◆ What you need to do ◆
Pull every line with "electronic" from the data.
________________________
* HgSr₂O₂Br₂ (C2/m, No. 12): PBEsol (remark: doubtful: two programs disagree under PBEsol) directionally averaged hole effective mass (harmonic mean) 1.572 m₀
* ZnHg₃La₄ (P4/mmm, No. 123), under an applied pressure of 8 GPa: r2SCAN electronic DOS in a window of about ±0.2 eV centered on the Fermi energy 0.866 states/eV per atom
* HfS₂ (hafnium(IV) sulfide) (Fd3̄m, No. 227): r2SCAN (remark: without LO-TO splitting) highest Γ-point phonon frequency 338 cm^-1 [experimental value: HfS2 (P-3m1): highest zone-centre phonon = 336 cm⁻¹ (single crystal, Raman scattering)]
* ZnHg₂Mg₂S₅ (Cm, No. 8): PET-OMat-S (machine-learned potential) volume 23.9 A^3/atom
* GaWS₄ (C2/m, No. 12): vdW-DF3-opt2 volume 18.7 A^3/atom
* PtNb (P4/nmm, No. 129): PET-OMAD-S (machine-learned potential) minimum optical phonon frequency ω_min at the Γ point (imaginary modes negative) 65.38 cm^-1
* Ga₃AlBa₂Te₈ (P4̄2m, No. 111): N12 volume 34.6 A^3/atom
* RuPbTeO₆ (P312, No. 149), under an applied pressure of 5 GPa: MACE-MPA-0 (machine-learned potential) (remark: without LO-TO splitting) highest Γ-point phonon frequency 592 cm^-1
* La5LuIn2N2 (I4/mmm): SevenNet-0 (machine-learned potential) volume 26.0 A^3/atom
* SnSc₂Mg (P4/mmm, No. 123): PBEsol electronic DOS in a window of about ±0.2 eV centered on the Fermi energy 1.067 states/eV per atom, Fermi-surface average of vF 2.639 10⁵ m/s, arithmetic mean of the Voigt and Reuss shear moduli 41.12 GPa, aggregate Young's modulus Y (VRH) 102.6 GPa, second-order elastic constant C11 120.0 GPa, second-order elastic constant C12 25.27 GPa
* Sc₂MgGeO₆ (P3̄m1, No. 164), biaxially strained by +1.6% in the (0001) plane: LDA+SOC minimum optical phonon frequency ω_min at the Γ point (imaginary modes negative) 66.85 cm^-1
* PtFe₇ (Im3̄m, No. 229): PBEsol second-order elastic constant C44 132.9 GPa, highest spin moment of any atom 2.684 Bohr magnetons, VRH Poisson's ratio 0.299, longitudinal sound velocity vl (polycrystalline) 5.658 km s⁻¹, polycrystalline transverse sound velocity 3.027 km s⁻¹, elastic-constant Debye temperature TD 440.8 K
* Sr4ZnCdP2As2 (Pm): HSE06 volume 29.1 A^3/atom
* Ca2SbN3 (C2/c): HSE06 calculated minimum direct energy gap 2.511 eV
* SiGe (P2₁, No. 4), -3% [100] uniaxial strain: r2SCAN (remark: without LO-TO splitting) highest Γ-point phonon frequency 485 cm^-1 [experimental value: Si0.5Ge0.5 (diamond-type random alloy, Fd-3m): highest zone-centre phonon = 490 cm⁻¹ (film, 300 K, Raman scattering)]
* quartz (silicon(IV) oxide) (P3₂21, No. 154): r2SCAN minimum optical phonon frequency ω_min at the Γ point (imaginary modes negative) 129.3 cm^-1
* AlN (aluminium nitride), [0001], [11̄00] shear strain component = +2.25%: r2SCANh calculated minimum direct energy gap 5.685 eV, ΔE vs. the undeformed cell 2.068 meV atom⁻¹, shearing stress 2.855 GPa [experimental value: unstrained AlN (2H, P63mc): band gap = 6.2 eV (300 K)]
* Pd₃AgTa₆ (Amm2, No. 38), with the lattice vectors of Ta₆AgAu₃: r2SCAN calculated band gap 0.00 eV
* LiTaOsPb (F-43m): PBEsol volume 16.2 A^3/atom
* CdZn3Se2Te2 (Pm), -1.2% biaxial strain in the (010) plane: PBEsol volume 26.1 A^3/atom
* In₄N₃As (P3m1, No. 156), -3.6% [0001] uniaxial strain: SOGGA (remark: doubtful: the k-mesh, or the interpolation on it, may be too coarse; without LO-TO splitting) highest Γ-point phonon frequency 536 cm^-1
* NbAg₃S₂Se₂ (Cmm2, No. 35): vdW-DF3-opt1 directionally averaged hole effective mass (harmonic mean) 0.646 m₀
* SnZrO₄ (P4̄2₁m, No. 113), superlattice, 2/2 stacking: GW (G0W0 from r2SCAN) calculated band gap 4.59 eV
* Mo2CrMn3 (R-3m), -0.5% biaxial strain in the (0001) plane: PBEsol (remark: without LO-TO splitting) highest Γ-point phonon frequency 363 cm^-1
* W₂HfSi₂C₅ (R3m, No. 160): PBEsol formation enthalpy 0.25 eV/atom
* Ni₂TaSi₃ (P4̄m2, No. 115): r2SCAN+rVV10 formation enthalpy -0.33 eV/atom
* CoSr₃O₆ (C2/m, No. 12): PBEsol net magnetic moment μ 0.30 μB per atom
* MgC₂ (magnesium dicarbide) (P4₂/mnm, No. 136), biaxially strained by -0.5% in the (001) plane: HSE06 calculated band gap 3.78 eV
* Nb₂S (P4/nmm, No. 129), +2% [110] uniaxial strain: HSE06+D3(BJ) electronic DOS in a window of about ±0.2 eV centered on the Fermi energy 0.473 states/eV per atom, ΔE vs. the undeformed cell 7.103 meV atom⁻¹, σ (uniaxial, tension positive) 6.884 GPa
* IrCsS₂ (R3m, No. 160): HISS calculated band gap 2.92 eV
* B₇P₂As₃Sb₂ (R3m, No. 160): PBEsol volume 14.2 A^3/atom
* Y₂O₂Te (yttrium oxytelluride) (I4/mmm, No. 139): PET-OMAD-S (machine-learned potential) bulk elastic modulus 81 GPa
________________________
◆ Exercise result ◆
* ZnHg₃La₄ (P4/mmm, No. 123), under an applied pressure of 8 GPa: r2SCAN electronic DOS in a window of about ±0.2 eV centered on the Fermi energy 0.866 states/eV per atom
* SnSc₂Mg (P4/mmm, No. 123): PBEsol electronic DOS in a window of about ±0.2 eV centered on the Fermi energy 1.067 states/eV per atom, Fermi-surface average of vF 2.639 10⁵ m/s, arithmetic mean of the Voigt and Reuss shear moduli 41.12 GPa, aggregate Young's modulus Y (VRH) 102.6 GPa, second-order elastic constant C11 120.0 GPa, second-order elastic constant C12 25.27 GPa
* Nb₂S (P4/nmm, No. 129), +2% [110] uniaxial strain: HSE06+D3(BJ) electronic DOS in a window of about ±0.2 eV centered on the Fermi energy 0.473 states/eV per atom, ΔE vs. the undeformed cell 7.103 meV atom⁻¹, σ (uniaxial, tension positive) 6.884 GPa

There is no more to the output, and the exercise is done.